Catholic church: Assumption of Our Lady
Fiesta: August
 

Village description:

Most Guam residents know the village of Piti from what they see along Marine Corps Drive, Guam’s main thoroughfare. The first noticeable landmark in the village along Marine Corps Drive when heading southbound is the Piti Underwater Observatory. The observatory juts out from the coastline into the ocean.

The Piti coastline is lined by two beach parks: Tepungan Beach Park, with newer pavilions, and the Pedro Santos Memorial Park, with an older, large pavilion and unused basketball court. This area of the coast, known as the Piti Bomb Holes, is a marine preserve, where fishing is now prohibited. This prohibition has resulted in an abundance of fish and other sea life that make the Piti waters popular among divers and snorkelers.

Slightly further south, across the road from the ocean, is the New J-Market grocery store and a gas station, just before the Piti Power Plant at the junction of Marine Corps Drive and Route 11, which leads out into Cabras Island. Cabras Island extends into the ocean to form part of Apra Harbor and is further extended by the Glass Breakwater, named after U.S. Navy Captain Henry Glass. On this island is the Cabras Power Plant, the Port Authority of Guam and the Commercial Port. Further out is Family Beach, a secluded recreational spot.

The village proper is located just across from Cabras Island, on the cliffside of Marine Corps Drive.

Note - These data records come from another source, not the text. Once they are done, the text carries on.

DFT results

At the r2SCAN+rVV10 on rescaled rev-vdW-DF2 geometries level, P in place of one Si atom in the top plane of the Si-terminated MnP-type RhSi(011) surface (indexed with b < a < c) (remark: the same calculation in rev-vdW-DF2 missed its lab check on pure metals) shows a substitution energy (P taken from gaseous PH3 minus 3/2 H2, Si returned to solid Si) of -0.25 eV and a segregation energy (from the like site 4.2 Å deep, negative if this site is favored) of -0.22 eV.
At the RPBE on rescaled rev-vdW-DF2 geometries level, Mo_Al in Al3Ti(110) (Al termination, depth 1.1 Å) (remark: the same calculation in rev-vdW-DF2 missed its lab check on pure metals) shows a substitution energy (Mo taken from solid Mo, Al returned to solid Al) of 0.57 eV and a segregation energy (from the like site 4.0 Å deep, negative if this site is favored) of -0.21 eV.
According to BEEF-vdW on rescaled rev-vdW-DF2 geometries, I substituting for one Si atom at a depth of 5.4 Å in Sc-terminated ScSi(010) (axes c < a < b) (remark: the same calculation in rev-vdW-DF2 missed its lab check on pure metals) has a substitution energy (I taken from gaseous HI minus ½ H2, Si returned to solid Si) of 2.37 eV.
According to PBEsol on r2SCAN geometries, substitutional Mo on the Ta site in amorphous Ir45Ta55 (mean across local environments, one per site) (remark: not checked against measurements; a learned potential made the glass; only 2 sites gave a value) has a substitution energy (against bulk Mo and bulk Ta) of 0.16 eV.
According to BEEF-vdW on rescaled rev-vdW-DF2 geometries, B substituting for one Pt atom at a depth of 1.0 Å in Si-terminated PtSi(011) (indexed with b < a < c) (remark: the same calculation in rev-vdW-DF2 missed its lab check on pure metals; a host atom moved far off its site) has a substitution energy (B taken from gaseous BH3 minus 3/2 H2, Pt returned to solid Pt) of 1.43 eV and a segregation energy (from the like site 4.0 Å deep, negative if this site is favored) of -0.12 eV.
At the BEEF-vdW on rescaled rev-vdW-DF2 geometries level, tin incorporated at one lattice site of the silicon plane that terminates the (112) surface of tetragonal WSi2 (remark: the same calculation in rev-vdW-DF2 missed its lab check on pure metals) shows a substitution energy (Sn taken from solid α-Sn, Si returned to solid Si) of -0.57 eV and a segregation energy (from the like site 4.4 Å deep, negative if this site is favored) of -2.79 eV.
At the BEEF-vdW on rescaled rev-vdW-DF2 geometries level, Hf in place of one Ru atom 4.3 Å below the Al-terminated RuAl(100) surface (remark: the same calculation in rev-vdW-DF2 missed its lab check on pure metals) shows a substitution energy (Hf taken from solid Hf, Ru returned to solid Ru) of 0.18 eV.
According to r2SCAN+rVV10 on rescaled rev-vdW-DF2 geometries, Ni in place of one Mo atom in the top plane of the Mo(110) surface (remark: the same calculation in rev-vdW-DF2 missed its lab check on pure metals) has a substitution energy (Ni taken from ferromagnetic solid Ni, Mo returned to solid Mo) of 0.11 eV and a segregation energy (from the like site 4.4 Å deep, negative if this site is favored) of -0.90 eV.
According to r2SCAN+rVV10 on rescaled rev-vdW-DF2 geometries, O-doped Cu(111) (one substitutional dopant, site 2.1 Å below the surface) (O displaced from the lattice site after relaxation) (remark: the same calculation in rev-vdW-DF2 missed its lab check on pure metals) has a substitution energy (O taken from gaseous H2O minus H2, Cu returned to solid Cu) of 2.57 eV and a segregation energy (from the like site 4.1 Å deep, negative if this site is favored) of -0.09 eV.
According to rev-vdW-DF2, a single Ru_Si defect in the first atomic layer of Ni/Si-terminated NiSi(111) (lattice parameters b < a < c, Ru moves off the lattice site on relaxation) (remark: this method missed its lab check on pure metals; a whole plane shifted sideways, so it may depend on the slab's size; metastable, as a structure with a displaced host atom lies lower) has a substitution energy (Ru taken from solid Ru, Si returned to solid Si) of 1.90 eV and a segregation energy (from the like site 4.9 Å deep, negative if this site is favored) of -0.58 eV.
At the r2SCAN+rVV10 on rescaled rev-vdW-DF2 geometries level, Cu substituting for one Nb atom at a depth of 4.1 Å in Si-terminated NbSi2(10-12) (remark: the same calculation in rev-vdW-DF2 missed its lab check on pure metals) shows a substitution energy (Cu taken from solid Cu, Nb returned to solid Nb) of 3.64 eV.
According to r2SCAN+rVV10 on rescaled rev-vdW-DF2 geometries, a single Ni-for-Co substitution 3.8 Å under the mixed Co–Si termination of CoSi2(110) (remark: the same calculation in rev-vdW-DF2 missed its lab check on pure metals) has a substitution energy (Ni taken from ferromagnetic solid Ni, Co returned to ferromagnetic solid Co) of -0.17 eV.
According to r2SCAN+rVV10 on rescaled rev-vdW-DF2 geometries, Sn-doped Pd(100) (one substitutional dopant, site 3.9 Å below the surface) (remark: the same calculation in rev-vdW-DF2 missed its lab check on pure metals) has a substitution energy (Sn taken from solid α-Sn, Pd returned to solid Pd) of -2.37 eV.
At the rev-vdW-DF2 level, O in place of one Si atom 2.7 Å below the Si-terminated hexagonal MoSi2(10-11) surface (O displaced from the lattice site after relaxation) (remark: this method missed its lab check on pure metals; metastable, as the impurity lies lower away from the site) shows a substitution energy (O taken from gaseous H2O minus H2, Si returned to solid Si) of 2.10 eV and a segregation energy (from the like site 4.5 Å deep, negative if this site is favored) of -0.83 eV.
At the BEEF-vdW on rescaled rev-vdW-DF2 geometries level, Hf substituting for one Cu atom at a depth of 3.5 Å in Al-terminated θ-CuAl2(001) (remark: the same calculation in rev-vdW-DF2 missed its lab check on pure metals; a host atom moved far off its site; metastable, as a structure with a displaced host atom lies lower) shows a substitution energy (Hf taken from solid Hf, Cu returned to solid Cu) of 1.35 eV.
According to rev-vdW-DF2, the Al/Ir-terminated (110) face of IrAl with one germanium atom substituted at a top-layer aluminum site (remark: this method missed its lab check on pure metals) has a substitution energy (Ge taken from solid Ge, Al returned to solid Al) of 0.62 eV and a segregation energy (from the like site 4.4 Å deep, negative if this site is favored) of -1.49 eV.
At the rev-vdW-DF2 level, the CsCl-type RuSi(110) slab with one As-for-Ru substitution 4.2 Å below its Ru/Si-terminated surface (remark: this method missed its lab check on pure metals) shows a substitution energy (As taken from gaseous AsH3 minus 3/2 H2, Ru returned to solid Ru) of 3.45 eV.
At the r2SCAN+rVV10 on rescaled rev-vdW-DF2 geometries level, the Si-terminated C54 TiSi2(111) slab with Mo substituted at one Si site 4.4 Å below the surface (axes chosen so that a < b < c) (remark: the same calculation in rev-vdW-DF2 missed its lab check on pure metals; the clean surface is partly reconstructed) shows a substitution energy (Mo taken from solid Mo, Si returned to solid Si) of 1.67 eV.
According to r2SCAN+rVV10 on rescaled rev-vdW-DF2 geometries, As in place of one N atom 4.3 Å below the TiN(100) surface (remark: the same calculation in rev-vdW-DF2 missed its lab check on pure metals; run without spin, though it may be magnetic) has a substitution energy (As taken from gaseous AsH3 minus 3/2 H2, N returned to gaseous NH3 minus 3/2 H2) of 4.98 eV.
According to BEEF-vdW on rescaled rev-vdW-DF2 geometries, Ti-doped Al(111) (one substitutional dopant, site 4.7 Å below the surface) (remark: the same calculation in rev-vdW-DF2 missed its lab check on pure metals) has a substitution energy (Ti taken from solid Ti, Al returned to solid Al) of -1.26 eV.
According to BEEF-vdW on rescaled rev-vdW-DF2 geometries, Sn-doped Rh(110) (one substitutional dopant, site 1.2 Å below the surface) (remark: the same calculation in rev-vdW-DF2 missed its lab check on pure metals) has a substitution energy (Sn taken from solid α-Sn, Rh returned to solid Rh) of -1.24 eV.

The village is a small residential area with curved two-lane roads and a scattering of homes, many of which date back to the decade after World War II. The village’s most prominent features are Our Lady of the Assumption Catholic Church and the Mike S. Tajalle Baseball Field. The mayor’s office is in a small house-like structure, and the old senior citizen’s center is now being used as a youth center.

Village history

Piti started out as a small pre-Spanish settlement, with plentiful fishing for the ancient Chamorros. Even after the arrival of the Spanish, Piti remained a small village until the Port of San Luis of Apra (Apra Harbor) near Piti became the chief harbor of the Spanish government.

With the increased presence of other European powers in the Pacific in the early 1700s, Spain ordered the improvement of Guam’s defenses. Between 1720 and 1730, Fort Santiago, a small emplacement with cannons, was erected on top of Orote Peninsula overlooking Apra Harbor. In 1734, the Spanish opened a new anchorage for ships in Apra Harbor, offering better protection from storms and a higher level of defense than fortifications in the village of Umatac. In 1737, Fort San Luis, with six cannons, was completed on Orote (near what is now Gab Gab Beach) to defend the anchorage. The area near Gab Gab Beach was a part of Sumay village, which is now U.S. Naval Station Guam.

After 1740, most ships began to anchor in Apra Harbor when the wind was favorable, with cargo transferred via small boats to a pier near the village of Piti. From the village, the goods were transported by two-wheeled carts pulled by steer or oxen to the government store in Hagåtña. For many years, the road connecting the pier at Piti to Hagåtña, made of crushed limestone, was the only real road on Guam.

In the 1830s, the Spanish helped plant the first rice paddies in Piti, which continued until after the World War II.

Piti and Apra Harbor played an important role at critical points in Guam’s history. The surrender of the Spanish government and military on Guam to U.S. Navy Captain Henry Glass, for example, took place at Piti on June 21-22, 1898 during the Spanish-American War, with the cruiser USS Charleston and a contingent of U.S. Marines anchored in Apra Harbor.

Apra Harbor became the port for U.S. naval vessels under the new American government, and in 1899 a navy yard was created on the former Spanish crown property at Piti.